Notice that I found myself using the word "really". But what does that mean? The "real" light is over there on the tree about 10 feet from me.
If I got up and walked over there, put on my glasses and took a closer look, I would see the familiar green socket holding a small glass candle.
(I didn't really get up; I simply recalled the image from memories of putting up past lights.)
So is the "real" light the perfect single point, surrounded by its green socket that I would see if my vision was as it were about twenty years ago?
No. I suppose the "real" light is the one that is fuzzy and indistinct for my old man's eyes.
Furthermore, the whole scene pulses ever so subtlely.
Later I get up, turn on the computer, and begin to write all this stuff down. But I thought "Oh. Now I can look over at the tree right next to me and just
look at one of the lights." I put on my regular glasses and lean over. I see a smaller but slightly more distinct circular array of lights. It, too, is surrounded
by a smaller set of pulsing rays. "Oh. Is this a Fractal phenomenon? It's a 'self-similiar' scene at this scale of 1 foot as it was at 10 feet."
So I look down at my shirt. "Oh I have my stronger reading glasses hanging there. I'll stack them on my other glasses for a closer look.
Will I finally see one distinct light - as it "really" is?

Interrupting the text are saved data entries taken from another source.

First-principles data

| Compound | Symmetry | Theory | Cell volume per atom [Å^3/atom] |
|---|---|---|---|
| ordered InP0.5As0.5 | P-4m2, tetragonal | PW91 | 27.8 |
| InNi2Sb | Pmma, orthorhombic | PET-OMat-S (machine-learned potential) | 17.5 |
compound  symmetry  case  method  remark  result
rhombohedral Rh2OS2  R3m  -  r2SCAN+rVV10  -  volume 15.8 Å³/atom
GaNbO4  I41/a  -  DFT (r2SCAN)  -  net moment 0.00 μB/atom
Mn2Pd5Au5  C2/m  -  DFT (r2SCAN)  -  largest atomic moment 4.27 μB; magnetisation 0.57 T; size of the spin polarisation at Fermi level 3 %; lead of parallel spins over the best other order 7 meV per magnetic atom
tetragonal PdRh3Fe8  I4/mmm  -  DFT (r2SCAN)  -  net moment 2.29 μB/atom
orthorhombic TiLa2O5  Cmc21  (401) surface plane  DFT (r2SCAN)  -  surface energy 1.02 J/m2
orthorhombic Fe4Re  Fmmm  -  DFT (r2SCAN)  -  bulk modulus 204 GPa
LaFe3O6  Iba2  -  DFT (r2SCAN)  -  net moment 0.00 μB/atom
marcasite iron ditelluride  Pnnm  (010) surface plane, non-spin-polarized  DFT (r2SCAN)  -  surface energy 0.95 J/m2
triclinic AgIn2O6H4  P-1  (01-1) surface plane  r2SCAN+rVV10  may be polar  surface energy 1.18 J/m2
orthorhombic AlSi6  Imma  -  DFT (r2SCAN)  -  energy of formation 0.04 eV/atom
monoclinic VHf2Mg2N5  C2/m  double counting: fixed, bands: pbesol, kelvin: 600  PBEsol+DMFT at 600 K with a fixed double counting  -  magnetic ions' share of the states at the poorer edge of the gap by DMFT, taken as 0 if there is no gap or a wide band sets it 0.00 %
monoclinic Co2K2O3  C2/m  -  DFT (r2SCAN)  -  bulk modulus 51 GPa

First-principles data

Compound, System, Theory, Remark, "Energy difference from the polar Pca2_1 phase, E − E(Pca2_1) [meV per formula unit]"
tetragonal (P42/nmc) phase of HfO2 with cation-site Al on 6.25% of cation sites and anion-site F on 3.12% of anion sites, "unstressed, disorder represented by a single Hf30Al2O62F2 quasirandom cell", HSE06 on r2SCAN+rVV10 geometries, the same calculation in r2SCAN+rVV10 missed its lab check, 36.0
antipolar orthorhombic Pbca ZrO2 with a neodymium cation fraction of 6.25% and a compensating oxygen-vacancy concentration of 1.56% of O sites, "unstressed, disorder represented by a single Zr30Nd2O63 quasirandom cell", LDA, not checked against measurements, -7.1
"P21/c Hf0.5Zr0.5O2 with 18.8% of the cations replaced by Ga, charge-balanced by O vacancies at 4.69% site concentration", "unstressed, disorder represented by a single Hf13Zr13Ga6O61 quasirandom cell", r2SCAN+rVV10, not checked against measurements, -64.1
monoclinic (P21/c) Hf0.5Zr0.5O2 where Y and Ti occupy 6.25% and 3.12% of the cation sites and compensating vacancies occupy 1.56% of the O sites, "unstressed, disorder represented by a single Zr15Hf14Y2TiO63 quasirandom cell", r²SCAN, not checked against measurements, -50.3
monoclinic (P21/c) Hf0.5Zr0.5O2 with Ba on 9.38% of the cation sites and compensating vacancies on 4.69% of the O sites, "stress-free, one quasi-random Zr15Hf14Ba3O61 cell", r2SCAN+rVV10, not checked against measurements; a more distorted form of the stress-free polar phase is lower, -21.7
"monoclinic P21/c Hf0.5Zr0.5O2 with 6.25% Y substitution on the cation sublattice and, on the O sublattice, 1.56% charge-compensating plus 3.12% uncompensated vacancies", "unstressed, disorder represented by a single Hf15Zr15Y2O61 quasirandom cell", LDA, not checked against measurements; an electronic state is unsure, -22.1
antipolar orthorhombic Pbca HfO2 with an indium cation fraction of 12.5% and a compensating oxygen-vacancy concentration of 3.12% of O sites, "unstressed, disorder represented by a single Hf28In4O62 quasirandom cell", r²SCAN, not checked against measurements, -11.2
antipolar Pbca ZrO2 co-doped with 6.25% Al and 6.25% Ga on the cation sublattice and charge-compensated by 3.12% vacancies on the O sublattice, "unstressed, disorder represented by a single Zr28Al2Ga2O62 quasirandom cell", r²SCAN, not checked against measurements; the polar phase is strongly distorted, 34.3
A Zn atom (bonded to 4 O; 4.00 Å from the defect) at interstitial H (charge +1; as a hydroxyl; nearest metals Ga at 2.4 Å, In at 2.5 Å, In at 2.7 Å, In at 2.9 Å and In at 3.0 Å) in amorphous InGaZnO4 was studied in LAK on r2SCAN geometries (remark: such values missed their lab check; a learned potential made the glass), where its quadrupole coupling C_Q of ⁶⁷Zn equals -26.7 MHz.

Within r2SCAN+rVV10, a surface Sn atom (bonded to 6 O; 2.0 Å below the surface's top heavy atom; one of 12 alike) of hydroxylated rutile SnO2(110), with 4.7 terminal OH and 4.7 bridging OH per nm² is found to have a shortest bond length Sn-O of 2.02 Å and a longest bond length Sn-O of 2.09 Å.

the first intermediate in the aqueous cleavage of the Si-H bond of SiH-H on an edge of a ten-atom cage cut from silicon and capped with H, as on a (100) face (a cluster model of silicon) by OH⁻ (3 further explicit waters, etchant at 1 mol/L, associative path; at this point: adduct) was studied in B3LYP-D4/C-PCM, where its Si-H distance (bond to the leaving group) equals 1.484 Å, its Si-O distance (new bond) equals 1.767 Å and its angle between the new bond and the bond to the leaving group equals 100 degrees.

Y-doped rutile TiO2 with 1 Y replacing Ti and 1 interstitial Li per 8 formula units (minimum-energy configuration among those tried, relaxed to σ = 0, SG P1, ideal rutile axes a ≤ b, one domain, 0 K, constant strain) was studied in DFT (LDA) (remark: the same calculation in r2SCAN+rVV10 missed its lab check; the cell is polar, so this may be a frozen ferroelectric's response; undoped rutile TiO2 comes out much too soft), where its lowest principal static permittivity equals 24.4, its middle principal static permittivity equals 70.0 and its highest principal static permittivity equals 77.8.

LDA (VASP, on a learned potential's structure, mesh ang: 32) run on Σ = 19 (116) CSL boundary in Cu with its loosely packed atom missing finished: segregation energy per point defect = -0.145 eV, grain-boundary energy γ_GB = 1.38 J/m²
PET-MAD (a learned potential) run on Σ17(530) grain boundary in Ir, second form, with its tight atom taken out finished: segregation energy per point defect = -0.768 eV, grain-boundary energy γ_GB = 2.17 J/m², GB excess volume = 0.488 Å
PET-MAD (a learned potential) run on B-decorated Σ3(111) GB in Mo (interstitial position 1) finished: segregation energy per point defect = -2.06 eV, grain-boundary energy γ_GB = -0.119 J/m², GB excess volume = 0.534 Å
DFT-r2SCAN run on Σ = 11 (113) CSL boundary in copper with O inserted in void 1 and C in place of the loosely packed Cu atom finished: segregation energy per point defect = -0.983 eV, grain-boundary energy γ_GB = -2.62 J/m², GB excess volume = 2.23 Å, area-specific resistance = 1.054 fΩ m²
DFT-r2SCAN run on Ru GB (10-12) with interstitial impurities (S at site 1, C at site 3) finished: segregation energy per point defect = -1.29 eV, GB excess volume = 1.03 Å, area-specific resistance = 0.8553 fΩ m²
PET-MAD (a learned potential) run on Cu Σ11(332) grain boundary with C at interstitial site 1 and C substituted at the loose site in a 2-fold supercell finished: segregation energy per point defect = -0.809 eV, grain-boundary energy γ_GB = 0.336 J/m², GB excess volume = 0.506 Å
PET-MAD (a learned potential) run on O-decorated Σ3(112) GB in Cu (interstitial position 1) finished: segregation energy per point defect = -0.814 eV, grain-boundary energy γ_GB = -0.179 J/m², GB excess volume = 0.556 Å
PET-MAD (a learned potential) run on Mo Σ5(310) GB with interstitial O (site 3) and substitutional C (large-volume site) finished: segregation energy per point defect = -1.82 eV, GB excess volume = 0.973 Å
PET-MAD (a learned potential) run on Σ3(111) molybdenum grain boundary modeled in a 2-fold supercell with an interstitial carbon impurity at site 1 finished: segregation energy per point defect = -1.62 eV, GB excess volume = 0.297 Å
LDA (VASP, on a learned potential's structure) run on Σ3(112) Cu grain boundary co-doped with S at interstitial position 1 and with O at both interstitial position 2 and the small-volume Cu site finished: segregation energy per point defect = -0.754 eV, grain-boundary energy γ_GB = -1.66 J/m²
PET-MAD (a learned potential) run on Σ27(552) CSL boundary in molybdenum with an interstitial O atom in void 1 finished: segregation energy per point defect = -2.17 eV, grain-boundary energy γ_GB = 1.02 J/m², GB excess volume = 0.354 Å
LDA (VASP, on a learned potential's structure) run on a (10-12) grain boundary in Ru with its tight atom taken out, in a 3-fold cell finished: segregation energy per point defect = -1.44 eV, grain-boundary energy γ_GB = 1.62 J/m²
DFT-r2SCAN run on (11-22) grain boundary in Ru with S at interstitial site 1 and vacancies at both the expanded site and the compressed site finished: segregation energy per point defect = -1.67 eV, grain-boundary energy γ_GB = 1.19 J/m², GB excess volume = 1.15 Å, area-specific resistance = 1.076 fΩ m²
PET-MAD (a learned potential) run on a (10-15) grain boundary in Ru with C in hole 1 and C in hole 3 and C for its tight atom finished: segregation energy per point defect = -1.11 eV, grain-boundary energy γ_GB = 0.0702 J/m², GB excess volume = 0.545 Å
LDA (Quantum ESPRESSO, on a learned potential's structure) run on S-doped Cu Σ11(113) grain boundary with one loose-site substitution per 2-fold cell finished: segregation energy per point defect = -0.141 eV, grain-boundary energy γ_GB = 0.264 J/m²
DFT-r2SCAN run on a Σ13(510) grain boundary in Mo with S in hole 1 finished: segregation energy per point defect = -3.07 eV, grain-boundary energy γ_GB = 0.0132 J/m², GB excess volume = 0.561 Å, area-specific resistance = 0.9751 fΩ m²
Simulation summary

We ran SevenNet-0 (machine-learned potential) on PtPdAu2 in P2/m and found that its incompressibility is 165 GPa.

We ran LDA on ordered ZnS0.6Se0.4 in R3m (-2.4% uniaxial strain parallel to [1-100]) and found that its harmonic mean of the directional hole effective masses is 0.340 m_0, its strain energy is 3.510 meV atom⁻¹ and its tension-positive uniaxial stress is -2.225 GPa.

We ran PBEsol on CdZnO2 in P4/nmm and found that its DOS within ~0.2 eV of EF is 0.179 states/eV per atom.

We ran PBE on ordered SnS0.25Se1.75 in C2 (fixed Ge4SSe7 cell) and found that its harmonic mean of the directional hole effective masses is 0.373 m_0.

When Ruddlesden-Popper MnSr2O4 is calculated with PBEsol (remark: doubtful), the conduction-band effective mass is 0.38 m_0.

When ordered W0.5Mo0.5Se2 in C2/m (-1.5% uniaxial strain parallel to [010]) is calculated with HSE06@PBE, the calculated bandgap energy is 1.2 eV. Measurements on W0.5Mo0.5Se2 (monolayer, P63/mmc) find an optical gap of 1.63 eV (monolayer, 12 K, photoluminescence).

When Pb2ZrSnO6 in Pmm2 (+1.5% uniaxial strain along [100]) is calculated with PBE, the strain energy is 1.726 meV atom⁻¹ and the tension-positive uniaxial stress is 2.661 GPa.

When CaHfO2F2 in R3m is calculated with revPBE, the cell volume per atom is 13 Å^3/atom.

When calcite-type CrBO3 is calculated with PBEsol, the lowest optical phonon frequency at Γ (imaginary shown as negative) is 264.5 1/cm.

We ran r2SCAN on AgPd3 in I4/mmm and found that its DOS within ~0.2 eV of EF is 1.177 states/eV per atom and its ⟨vF⟩ is 2.652 10⁵ m/s.

When Hf2BiNaO6 in I-42m is calculated with PET-OMat-S (machine-learned potential) (remark: without LO-TO splitting), the maximum zone-center phonon frequency (no LO-TO splitting) is 803 1/cm.

When Ge2SSe in Pmn21 is calculated with r²SCAN+rVV10, the harmonic mean of the directional hole effective masses is 0.355 m_0.

When cubic perovskite RbZnF3 in Pm-3m is calculated with LDA+U, the calculated smallest direct gap is 5.930 eV.

When TaW2Mo in P2/m (+0.75% biaxial strain in the (001) plane) is calculated with PBEsol, the maximum distance from Mo to its first-shell neighbors is 2.777 Å and the strain perpendicular to the (001) plane is -0.640 %.

We ran MACE-MPA-0+D3(BJ) (machine-learned potential) on Cs2RbI3 in I4/mmm (+1.5% uniaxial strain along [001]) and found that its cell volume per atom is 54 Å^3/atom.

When RuNiGe2 in Pmc21 is calculated with vdW-DF-cx, the calculated bandgap energy is 0.0 eV.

Computed values

Q: What does PET-OMAD-S (machine-learned potential) give for orthorhombic Li2TaNbO6 (Amm2) (+1.5% biaxial strain in the (100) plane)?
A: The strain energy Es is 2.023 meV per atom and the mean biaxial stress (tension positive) is 1.542 GPa.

Calculated properties

[HSE06] CdZnInOF₅ (Pna2₁): theoretical band-gap energy = 3.7 eV
[r²SCAN] KInW2O8 (P-3m1): ΔEf = -2.2 eV per atom
[r²SCAN+rVV10] TlBaGaTe₅ (I4/mcm): ρ = 6.52 g/cm^3, energy relative to competing phases = 27 meV atom⁻¹, cohesive energy Ec = 3.25 eV per atom
[r²SCAN] Ti₄SbN₄ (I4/mmm): ΔEf = -1.6 eV per atom
[r²SCAN] Bi(IO₃)(SO₄) (P2₁/c): shear modulus = 23 GPa, Young's modulus (Y) = 59 GPa
[r²SCAN] Cr₄Al (R3̄m): shear modulus = 124 GPa, Young's modulus (Y) = 273 GPa
[r²SCAN] 2H-SnS₂, carriers: electrons, per-atom: 0.05: r2SCAN-calculated critical temperature for superconductivity at an electron doping level of 0.05 per atom = 8.8 K, r2SCAN superconducting transition temperature from anisotropic theory with 0.05 added electrons per atom = 8.8 K, λ (r2SCAN, electron doping of 0.05 e/atom) = 0.76, logarithmic moment ω_log of the r2SCAN Eliashberg spectral function at a doping level of 0.05 e⁻/atom = 18.2 meV
[r²SCAN+D4] BiOF (Pnma): atomic volume = 14 Å3/atom [experiment: BiOF (P4/nmm): volume 14.66 Å³/atom (diffraction)]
First-principles data

Within SevenNet-0 (machine-learned potential), AgY2Zr2 (I4/mmm) (remark: doubtful: it relaxed to a cell whose proportions differ from the given one's by over 8%; without LO-TO splitting) is found to have a top zone-centre optical mode of 131 cm^-1. cobalt monoboride (P-6m2) (on the lattice of RuB) was studied in optB88-vdW (remark: without LO-TO splitting), where its top zone-centre optical mode equals 332 cm^-1.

I place the second pair of glasses on and move to a few inches from one of the lights.
There I see, very distinctly and unmistakeably and free of pulsation, in a tiny forest of the tree's succulent needles which are themselves streaked with light, at the center of this forest and encased by a glass cylinder with its green planetary ring, not noticing the several out-of-focus circular globes reflected on my two glass lenses, a bright star.